RFR(S): 8058345: Refactor native stack printing from vmError.cpp to debug.cpp to make it available in gdb as well

Volker Simonis volker.simonis at gmail.com
Wed Sep 17 18:29:49 UTC 2014


On Wed, Sep 17, 2014 at 12:10 AM, Vladimir Kozlov
<vladimir.kozlov at oracle.com> wrote:
> On 9/16/14 12:21 PM, Volker Simonis wrote:
>>
>> Hi Vladimir,
>>
>> thanks for looking at the change.
>>
>> 'make_frame' is only intended to be used from within the debugger to
>> simplify the usage of the new 'pns()' (i.e. "print native stack")
>> helper. It can be used as follows:
>>
>> (gdb) call pns(make_frame($sp, $rbp, $pc))
>
>
> It is strange way to use pns(). Why not pass (sp, fp, pc) to pns() and let
> it call make_frame()? To have make_frame() only on ppc and x86 will not
> allow to use pns() on other platforms.
>
> Would be nice to have pns() version (names different) without input
> parameters. Can we use os::current_frame() inside for that?
>
> Add pns() description to help() output.
>
>>
>> "Executing pns"
>> Native frames: (J=compiled Java code, j=interpreted, Vv=VM code, C=native
>> code)
>> C  [libpthread.so.0+0xc0fe]  pthread_cond_timedwait+0x13e
>> V  [libjvm.so+0x96c4c1]  os::sleep(Thread*, long, bool)+0x1a1
>> V  [libjvm.so+0x75f442]  JVM_Sleep+0x312
>> j  java.lang.Thread.sleep(J)V+0
>> j  CrashNative.crashIt(Lsun/misc/Unsafe;I)V+10
>> j  CrashNative.doIt()V+45
>> v  ~StubRoutines::call_stub
>> V  [libjvm.so+0x71599f]
>> JavaCalls::call_helper(JavaValue*,methodHandle*, JavaCallArguments*,
>> Thread*)+0xf8f
>>
>> What about the two fixesin in 'print_native_stack()' - do you think they
>> are OK?
>
>
> What about is_runtime_frame()? It is wrapper for runtime calls from compiled
> code.
>

Yes, but I don't see how this could help here, because the native
wrapper which makes problems here is a nmethod and not a runtime stub.

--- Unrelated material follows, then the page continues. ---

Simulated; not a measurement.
{"formula": "Co2Ge", "space_group": "P6_3/mmc", "property": "a calculation that gave no result", "of": {"calculation": "a slab", "settings": {"faces": 3, "most_electrons": 2100, "hybrid_electrons": 1200, "states": true, "thickness": 12, "hybrid": false}, "face": "(1 0 -1 1)", "cut": "3 of 3"}, "method": {"name": "a slab, for the crystal as relaxed in r²SCAN", "program": "dft"}, "notes": ["The remaining notes are on the crystal's structure and ground state.", "A real form can lie above another if it is made at high pressure or temperature. DFT can also misrank two forms, as r²SCAN puts rutile above anatase, and hcp Co above bcc.", "r²SCAN puts the magnetic metals Cr, Fe and Co too low in energy beside many of their compounds, so one that has been made can seem unstable, most of all where that element is among its competing phases.", "r²SCAN can give a metal moments that are too large, or that the real one lacks, and can choose the wrong order."], "caution": "The crystal's structure or ground state is in some doubt; see the notes after the results.", "structure": {"cell": {"a": 4.034, "c": 4.901}, "sites": [["Co", "2a", 0, 0, 0], ["Co", "2c", "1/3", "2/3", 0.25], ["Ge", "2d", "1/3", "2/3", 0.75]], "relaxed_in": "r²SCAN", "starting_structure": "a calculated one from the Materials Project"}, "ground_state": {"method": "r²SCAN", "program": "dft", "energy_above_hull_meV_per_atom": 138, "magnetic_order": "antiferromagnetic"}, "notes_on_the_results": {"notes": ["The slab of (1 0 -1 1) gave no values. A run needed more time or memory than it was given.", "The remaining notes are on the crystal's structure and ground state.", "Another structure of this formula, one from the Materials Project in space group Pnma, lies 56 meV per atom below the crystal.", "In its magnetic order, a distortion strains the crystal by up to 1.3% and shifts atoms by up to 0.09 Å, which is averaged out in the structure that is given."]}, "run_times": {"this_calculation": ["The learned potential PET-OMat, first guess at the structure, which DFT may not use (12 atoms): 9 s on 4 vCPUs (AMD EPYC).", "The learned potential PET-OMat, screening and relaxations of candidate slabs, 4 runs (at most 96 atoms): from 68 s (1 face) to 6.1 min (11 faces) on 16 vCPUs, summing to 11 min.", "r²SCAN relaxation in a fixed cell, with its SCF unconverged, 4 runs (84 atoms, 20 k-points, spin-polarised, cell with vacuum): 50 min to 2.0 h each on 32 vCPUs (AMD EPYC), summing to 5.7 h.", "r²SCAN relaxation in a fixed cell, with its SCF unconverged, 7 runs (spin-polarised, cell with vacuum): from 30 min (48 atoms, 30 k-points) to 4.6 h (72 atoms, 24 k-points) on 16 vCPUs (AMD EPYC), summing to 11 h.", "r²SCAN relaxation in a fixed cell, out of memory, 6 runs (spin-polarised, cell with vacuum): from 6 s (84 atoms, 20 k-points) to 9 s (48 atoms, 30 k-points) on 32 vCPUs (AMD EPYC), summing to 40 s.", "r²SCAN relaxation in a fixed cell, unfinished, 2 runs (72 atoms, 24 k-points, spin-polarised, cell with vacuum): 6.9 to 7.1 h each on 16 vCPUs (AMD EPYC).", "Together these used 583 vCPU-hours."]}}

Maybe you mean to additionally add is_runtime_frame() to the check?
Yes, I've just realized that that's indeed needed on amd64 to walk
runtime stubs. SPARC is more graceful and works without these changes,
but on amd64 we need them (on both Solaris and Linux) and on Sparc
they don't hurt.

I've written a small test program which should be similar to the one
you used for 8035983:

import java.util.Hashtable;

public class StackTraceTest {
  static Hashtable ht;
  static {
    ht = new Hashtable();
    ht.put("one", "one");
  }

  public static void foo() {
    bar();
  }

  public static void bar() {
    ht.get("one");
  }

  public static void main(String args[]) {
    for (int i = 0; i < 5; i++) {
      new Thread() {
        public void run() {
          while(true) {
            foo();
          }
        }
      }.start();
    }
  }
}

If I run it with "-XX:-Inline -XX:+PrintCompilation
-XX:-TieredCompilation StackTraceTest" inside the debugger and crash
one of the Java threads in native code, I get the correct stack traces
on SPARC. But on amd64, I only get the following without my changes:

Stack: [0xfffffd7da16f9000,0xfffffd7da17f9000],
sp=0xfffffd7da17f7c60,  free space=1019k
Native frames: (J=compiled Java code, j=interpreted, Vv=VM code, C=native code)
C  [libc.so.1+0xc207f]  _lwp_cond_wait+0x1f
V  [libjvm.so+0x171443b]  int
os::Solaris::cond_wait(_lwp_cond*,_lwp_mutex*)+0x2b
V  [libjvm.so+0x171181a]  void os::PlatformEvent::park()+0x1fa
V  [libjvm.so+0x16e09c1]  void ObjectMonitor::EnterI(Thread*)+0x6f1
V  [libjvm.so+0x16dfc8f]  void ObjectMonitor::enter(Thread*)+0x7cf
V  [libjvm.so+0x18cdd00]  void
ObjectSynchronizer::slow_enter(Handle,BasicLock*,Thread*)+0x2a0
V  [libjvm.so+0x18cd6a7]  void
ObjectSynchronizer::fast_enter(Handle,BasicLock*,bool,Thread*)+0x157
V  [libjvm.so+0x182f39e]  void
SharedRuntime::complete_monitor_locking_C(oopDesc*,BasicLock*,JavaThread*)+0x23e
v  ~RuntimeStub::_complete_monitor_locking_Java
C  0x2aad1dd1000016d8

With the changes (and the additional check for is_runtime_frame()) I
get full stack traces on amd64 as well. So I think the changes should
be at least an improvement:)

> You need to check what fr.real_fp() returns on all platforms for the very
> first frame (_lwp_start). That is what this check about - stop walking when
> it reaches the first frame. fr.sender_sp() returns bogus value which is not
> stack pointer for the first frame. From 8035983 review:
>
> "It seems using fr.sender_sp() in the check work on x86 and sparc.
> On x86 it return stack_base value on sparc it returns STACK_BIAS."
>
> Also on other our platforms it could return 0 or small integer value.
>
> If you can suggest an other way to determine the first frame, please, tell.
>

So the initial problem in 8035983 was that we used
os::is_first_C_frame(&fr) for native frames where the sender was a
compiled frame. That didn't work reliably because,
os::is_first_C_frame(&fr) uses fr->link() to get the frame pointer of
the sender and that doesn't work for compiled senders.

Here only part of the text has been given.